Friday, June 3, 2016

Bringing out the client side hammer - The one thing you should learn about SharePoint search in 2016

image

SharePoint 2013 has been out for a good while now with SharePoint 2016 well on it’s way, and over the years there are some major flaws which has crystalized itself to me in SharePoint search - especially if you are working in SharePoint Online. So if you plan on learning just one thing about how SharePoint search work this year, this post is for you!

The top four flaws in my opinion are:

  • Best bets / promoted results via query rules
  • Synonym handling / Thesaurus
  • How query rules trigger
  • Remove custom noise words from the query

This post covers a client side solution to solve the last three points above, and I started this back in January based on a conversation with Thomas Mølbach at Microsoft about solving synonyms in SharePoint Online. I’ve had it linger for a while and finally Elio Struyf finished the code and pushed me to get it out there. The solution can be found at the the Github SPSCR project.

The gist of the code is that it hooks into the JavaScript page lifecycle of the search client side web parts, allowing you to intercept the query and modify it before it’s sent over to the server. Due to a lack of documentation it took a while to get this working, but now the sample code is out there for anyone to use and build upon. The only thing you have to remember is to set your search web parts to run in asynchronous mode. If not, the script will not inject itself on the first query, only subsequent ones performed on that same page. Which may or may not be an issue for you depending on what you want to accomplish.

Best bets

Basically it goes like this. Create a query rule for each best bet is tedious and hard to manage in a good way. The UI for it just not adequate. In my article Better Best Bets with Lists, I show an alternative way using SharePoint lists and one query rule.

Synonym handling

The procedure for adding synonyms is too cumbersome. For on-premises you create a CSV file which you then import using PowerShell, effectively blocking power users from performing the task. You either have to set up a scheduled task to do the import at intervals, or call your favorite IT pro with server access. Also, two-way synonyms require two rows in the CSV file. All in all, hard to maintain and manage for a person tasked with search administration.

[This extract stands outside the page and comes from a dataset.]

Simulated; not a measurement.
{"formula": "LaBi2Cu2O4Se2", "space_group": "I4/mmm", "property": "orbital make-up of the electronic states", "method": {"name": "r²SCAN+rVV10, with Löwdin's projections of the states", "program": "our DFT code", "known_error": "In our tests on 61 crystals, our DFT code and VASP agreed within 0.05 eV on a centre and 1 point on a share nine times in ten, but another choice of orbitals often changes a share by 10 to 60% of itself, and typically moves a centre by 0.1 eV, or by 0.3 for an early metal's d and 0.7 for a metal's p."}, "notes": ["Our DFT code projects the states on free atoms' orbitals, made orthogonal by Löwdin's method, and our own script averages over energy, so counts and shares are approximate.", "A shell's centre is the mean energy of the middle 80% of its filled states, over all its element's atoms, and its marks are the means around their 10% and 90% points. Its count includes its share of the bonds, so a formally empty shell has one too.", "What a shell has below the lowest energy that is counted, as in the 2s bands of N, O and F, is left out, so its count can be short.", "Energies are from the Fermi level, and states are counted down to −12 eV, or −17 for Bi 6s. A shell may have gaps between its marks, so its centre is a mean and needn't be a level. Weight in a distant band can pull a mark far out, and the centre too.", "Densities of states are of both spins, and are converged to about 5%, except beside narrow peaks and in dips. Those at the Fermi level are averaged over about 0.1 eV, so beside a steep edge they take in its tail.", "The rest of the states lies in shells that aren't named, such as most elements' outer s, or in no orbital, as between the atoms. Most metals' empty p shells aren't projected on, so their neighbours' counts and shares take in part of that weight.", "The d shell of La is wide enough to take in part of the neighbours' states, so its weight in the filled states and at the Fermi level can be too high.", "The f shell of La is empty in the free atom, so its count is mixed in from other states, and its weight in the filled states and at the Fermi level depends much on the projection.", "These states are calculated without spin–orbit coupling, which would split Bi 6p and Se 4p."], "structure": {"cell": {"a": 3.931, "c": 24.76}, "sites": [["La", "2a", 0, 0, 0], ["Bi", "4e", 0, 0, 0.3951], ["Cu", "4d", 0, 0.5, 0.25], ["O", "8g", 0, 0.5, 0.0614], ["Se", "4e", 0, 0, 0.1909]], "relaxed_in": "r²SCAN+rVV10", "starting_structure": "a calculated one from the Alexandria database"}, "values": {"filled_shells": {"La 5d": {"electrons_per_atom": 1.1, "centre_eV": -3.89, "lower_mark_eV": -5.7, "upper_mark_eV": -2.2}, "La 4f": {"electrons_per_atom": 0.2, "centre_eV": -2.64, "lower_mark_eV": -4.9, "upper_mark_eV": -1.8}, "Bi 6s": {"electrons_per_atom": 1.7, "centre_eV": -9.46, "lower_mark_eV": -11.3, "upper_mark_eV": -2.6}, "Bi 6p": {"electrons_per_atom": 1.5, "centre_eV": -4.5, "lower_mark_eV": -5.7, "upper_mark_eV": -2.2}, "Cu 3d": {"electrons_per_atom": 9.7, "centre_eV": -2.34, "lower_mark_eV": -3.8, "upper_mark_eV": -0.8}, "O 2p": {"electrons_per_atom": 4.9, "centre_eV": -3.28, "lower_mark_eV": -5.8, "upper_mark_eV": -1.9}, "Se 4p": {"electrons_per_atom": 4.8, "centre_eV": -3.17, "lower_mark_eV": -5.4, "upper_mark_eV": -0.4}}, "states_at_the_fermi_level_per_eV_per_atom": 0.21, "mean_states_per_eV_per_atom_in_ranges_from_the_fermi_level": {"−1.5 to 0 eV": 0.41, "−0.3 to 0 eV": 0.34, "0 to 0.3 eV": 0.25, "0 to 1.5 eV": 0.066}, "shares_at_the_fermi_level_percent": {"Se 4p": 51, "Cu 3d": 37, "Bi 6p": 3, "O 2p": 3, "Bi 6s": 2, "the rest": 3}, "states_at_the_fermi_level_per_eV_per_atom_of_its_element": {"La 5d": 0.008, "La 4f": 0.002, "Bi 6s": 0.02, "Bi 6p": 0.037, "Cu 3d": 0.43, "O 2p": 0.016, "Se 4p": 0.6}}, "ground_state": {"method": "r²SCAN+rVV10", "program": "our DFT code", "energy_above_hull_meV_per_atom": 0, "magnetic_order": "none"}, "notes_on_the_results": {"notes": ["Within 1.5 eV of the Fermi level the density of states, per eV and atom and averaged over about 0.1 eV, is highest (0.64) at −0.45 eV. It stays above half of that from −1.23 to −0.18 eV. Unaveraged, it is under 0.002, as in a gap or a very light band, from about +0.43 to +0.93 eV.", "The remaining notes are on the crystal's structure and ground state.", "The ground state's Fermi level lies about 0.4 eV below a gap of about 0.4 eV, with 1 hole between them for every 11 atoms."]}, "run_times": {"this_property": ["Our DFT code, r²SCAN+rVV10 single point with density of states (11 atoms, 9×9×9 k-mesh, 17×17×17 k-mesh for the density of states): 42 s on 16 vCPUs (AMD EPYC)."]}}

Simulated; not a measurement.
{"property": "core-level binding energies and their shifts (XPS)", "molecule": "SiMe2(NMe2)2", "molecule_name": "bis(dimethylamino)dimethylsilane", "structure_from": "One conformer of a single free molecule, which r²SCAN+rVV10 in our DFT code relaxed from the learned potential OrbMol's. Some such vapours are largely dimers, and some of these compounds may never have been made.", "definition": "A binding energy is the energy that takes one electron out of that atom's core shell, with the other electrons relaxed and the nuclei held, as in the main line of an X-ray photoelectron spectrum (XPS). It counts from the vacuum level. A shift is this line less the other, so that a positive one is a higher binding energy. Its initial-state part is the change in the depth of the shell's Kohn–Sham level without a hole, and its final-state part is the rest, which is negative where the hole is better screened. Satellites, multiplets and vibrations are left out.", "method": "Plane-wave PAW DFT in VASP 6.6.1, in r²SCAN, HSE06, RPBE and PBEsol, all on that one structure, with a cutoff of 450 eV, real-space projectors, Gaussian smearing of 0.05 eV and a cube 17 Å wide, with the Coulomb kernel cut off. The PAW files are Si_GW, C, H and N_GW. Each energy is the difference of two self-consistent total energies, with and without the hole (ΔSCF). The hole is spherical and has no spin, and the rest of the core is frozen. The runs have no spin. The electron leaves the molecule. With a hole the bands' fillings are held, with few or no empty bands, so VASP's warnings of too few bands and of their order are expected. The energy is minimised until a step gains under 3 meV, or for at most 40 steps (twice, if those still gain over 30), in PBEsol from the ground state's orbitals, and then in each other functional from the last one's. That aims at the state which grows out of the ground state, though where the hole pulls an empty level down, electrons can drift into it. Charges are Bader's, from critic2, and count the hole's own. They're only a rough guide to a shift, since a hole makes its atom's basin swell, and the border between two atoms of one element moves easily.", "scale": "The calculation gives only differences, so each functional is made to match one measured line of each element, which no shift depends on: Si 2p3/2 at 107.1 eV in SiH4 gas (our estimate from the 107.3 eV that Ozaki et al., 2016 give for Si 2p, which we take for the doublet's centre); C 1s at 290.84 eV in CH4 gas (as given by Wang and Chong, 2025); N 1s at 405.52 eV in NH3 gas (as given by Jana and Herbert, 2023).", "known_errors": "Our lab check was on free molecules. r²SCAN missed 90 measured shifts between two gases or two atoms of one by 0.14 eV on average, or 7% of their mean size (HSE06 by 0.16 eV, RPBE by 0.21 eV and PBEsol by 0.17 eV), and by 0.8 at most, and had the right sign in 86 of the 86 of 0.2 eV or more. That met our own marks. In the tests by which we chose the PAW files, r²SCAN's shifts between molecules differed on average from those of all-electron PySCF, whose whole core relaxes, by 0.06 eV for Si (2%; 6 molecules; 0.06 eV in the final-state part alone), 0.06 eV for C (1%; 10 molecules; 0.03 eV in the final-state part alone) and 0.04 eV for N (1%; 8 molecules; 0.03 eV in the final-state part alone). A line also depends on its structure: bonds 0.02 Å shorter moved one molecule's Hf 4f by 0.22 eV.", "lines": [{"line": "Si 2p3/2", "atom": "Si1", "which_is": "Si bonded to 2 N and 2 C", "atoms_like_it_with_itself": 1, "bond_lengths_ang": {"N": [1.72, 1.72], "C": [1.87, 1.87]}, "binding_energy_eV": {"r²SCAN": 105.94, "HSE06": 105.97, "RPBE": 105.85, "PBEsol": 105.91}, "shifts": [{"from": "free SiH4's Si bonded to 4 H", "eV": {"r²SCAN": -1.16, "HSE06": -1.13, "RPBE": -1.25, "PBEsol": -1.19}, "initial-state_part_in_r²SCAN_eV": -0.5, "final-state_part_in_r²SCAN_eV": -0.66}], "in_r²SCAN": {"bader_charge_without_and_with_the_hole_e": [2.95, 2.45]}}, {"line": "C 1s", "atom": "C2", "which_is": "C bonded to 3 H and Si", "atoms_like_it_with_itself": 2, "bond_lengths_ang": {"H": [1.09, 1.09, 1.09], "Si": [1.87]}, "binding_energy_eV": {"r²SCAN": 289.58, "HSE06": 289.6, "RPBE": 289.55, "PBEsol": 289.63}, "shifts": [{"from": "free CH4's C bonded to 4 H", "eV": {"r²SCAN": -1.26, "HSE06": -1.24, "RPBE": -1.29, "PBEsol": -1.21}, "initial-state_part_in_r²SCAN_eV": -0.29, "final-state_part_in_r²SCAN_eV": -0.97}], "in_r²SCAN": {"bader_charge_without_and_with_the_hole_e": [-0.73, -1.38]}}, {"line": "C 1s", "atom": "C3", "which_is": "C bonded to 3 H and N", "atoms_like_it_with_itself": 4, "bond_lengths_ang": {"H": [1.09, 1.1, 1.1], "N": [1.45]}, "binding_energy_eV": {"r²SCAN": 291.0, "HSE06": 291.01, "RPBE": 290.93, "PBEsol": 290.98}, "shifts": [{"from": "free CH4's C bonded to 4 H", "eV": {"r²SCAN": 0.16, "HSE06": 0.17, "RPBE": 0.09, "PBEsol": 0.14}, "initial-state_part_in_r²SCAN_eV": 0.9, "final-state_part_in_r²SCAN_eV": -0.74}], "in_r²SCAN": {"bader_charge_without_and_with_the_hole_e": [0.46, -0.73], "range_of_the_like_atoms'_initial-state_shifts_from_this_one_eV": [0.0, 0.07]}}, {"line": "N 1s", "atom": "N4", "which_is": "N bonded to 2 C and Si", "atoms_like_it_with_itself": 2, "bond_lengths_ang": {"C": [1.45, 1.45], "Si": [1.72]}, "binding_energy_eV": {"r²SCAN": 403.65, "HSE06": 403.68, "RPBE": 403.6, "PBEsol": 403.81}, "shifts": [{"from": "free NH3's N bonded to 3 H", "eV": {"r²SCAN": -1.87, "HSE06": -1.84, "RPBE": -1.92, "PBEsol": -1.71}, "initial-state_part_in_r²SCAN_eV": -0.19, "final-state_part_in_r²SCAN_eV": -1.68}], "in_r²SCAN": {"bader_charge_without_and_with_the_hole_e": [-1.56, -1.32]}}], "agreement_of_the_functionals": {"shifts_whose_sign_they_agree_on": 3, "shifts_whose_sign_they_disagree_on": 0, "other_shifts_within_0.1_eV_of_zero_in_one_or_more": 1, "their_mean_span": "0.13 eV, or 11% of the shifts' mean size"}, "structure": {"about": "In Å. The atoms with lines are numbered.", "atoms": ["Si1 0.00 0.00 0.00", "C2 -0.90 1.64 -0.09", "C3 2.62 -0.74 0.44", "N4 -0.46 -0.98 1.34", "C -0.37 -0.97 -1.56", "H -1.44 -1.10 -1.74", "H 0.04 -0.43 -2.42", "H 0.09 -1.96 -1.54", "H -0.67 2.21 -0.99", "H -0.68 2.27 0.78", "H -1.98 1.45 -0.09", "N 1.68 0.34 0.22", "C 2.32 1.56 -0.21", "H 3.35 -0.46 1.20", "H 2.09 -1.63 0.78", "H 3.17 -1.00 -0.47", "H 3.07 1.88 0.53", "H 1.60 2.37 -0.32", "H 2.85 1.44 -1.17", "C -1.48 -2.01 1.30", "C -0.19 -0.53 2.69", "H -1.63 -2.35 0.28", "H -2.45 -1.66 1.69", "H -1.18 -2.87 1.90", "H 0.60 0.22 2.69", "H 0.16 -1.37 3.32", "H -1.07 -0.10 3.18"]}, "run_times": ["the ground state of a molecule in VASP, in PBEsol and then RPBE and then r²SCAN and then HSE06 (27 atoms): 267 s on 16 vCPUs (AMD EPYC).", "a core hole of a molecule in VASP, in PBEsol and then RPBE and then r²SCAN and then HSE06, 4 runs (27 atoms): 177 to 260 s each on 16 vCPUs (AMD EPYC, Intel Xeon)."]}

The other option available is to use Query Rules to do a query expansion when certain words trigger. The issue with this solution, as for other query rules based functionality like best bets, is that:

  • If you write a “complex” query using operators (AND/OR/ANY/etc.) or quotes, then rules won’t fire.
  • If you want to expand more than one term using two query rules, that doesn’t work, as you can have only one query rewriting rule.
  • Managing more than 10-20 query rules using the current UI is just not feasible – the old 2010 UI worked a lot better.
  • Editing a two-way synonyms using a query rule requires you to trigger on both terms and re-write it into.

Custom query variables to the rescue

If you have ever configured a search web part, you know about query templates and query variables. The two most common ones you see are {SearchBoxQuery} and {searchTerms} which contains the query being passed in. I go over most of the other out of the box ones in my post on query variables.

A perhaps hidden gem is that you can create your own custom query variables. If you are on-premises MSDN even has a sample hidden in the User segmentation documentation, and I have some code on Codeplex which I used in my SPC12 session on people search and extensibility (available on Channel9). At SPC14 (available on Channel9) I did something similar, but this time using some hacky JavaScript.

After investing some more time on how the JavaScript object model work for search pages, I came up with a more generic piece of code which could easily be expanded to suit your exact need.

Using our Github, solution synonyms is now handled in a maintainable SharePoint list, and you can use the {SynonymQuery} query variable in your query template instead. A full list of the query variables can be found at the project page.

Also, by re-writing the query into a custom variable, you can still write query rules which trigger on the original search terms as long as they are non-complex. You could also add logic to remove complex query operators from the query and move them over to a query variable to make sure triggering always works.

Noise words

Getting hit highlighting on common words like any,are,as,at,be and also including them in the query itself can give poor recall and poor extracts. Our solution contains a list of noise words and you can edit this to suit your own needs. Potentially the solution could be re-built to include the noise words in a term set or in a SharePoint list instead.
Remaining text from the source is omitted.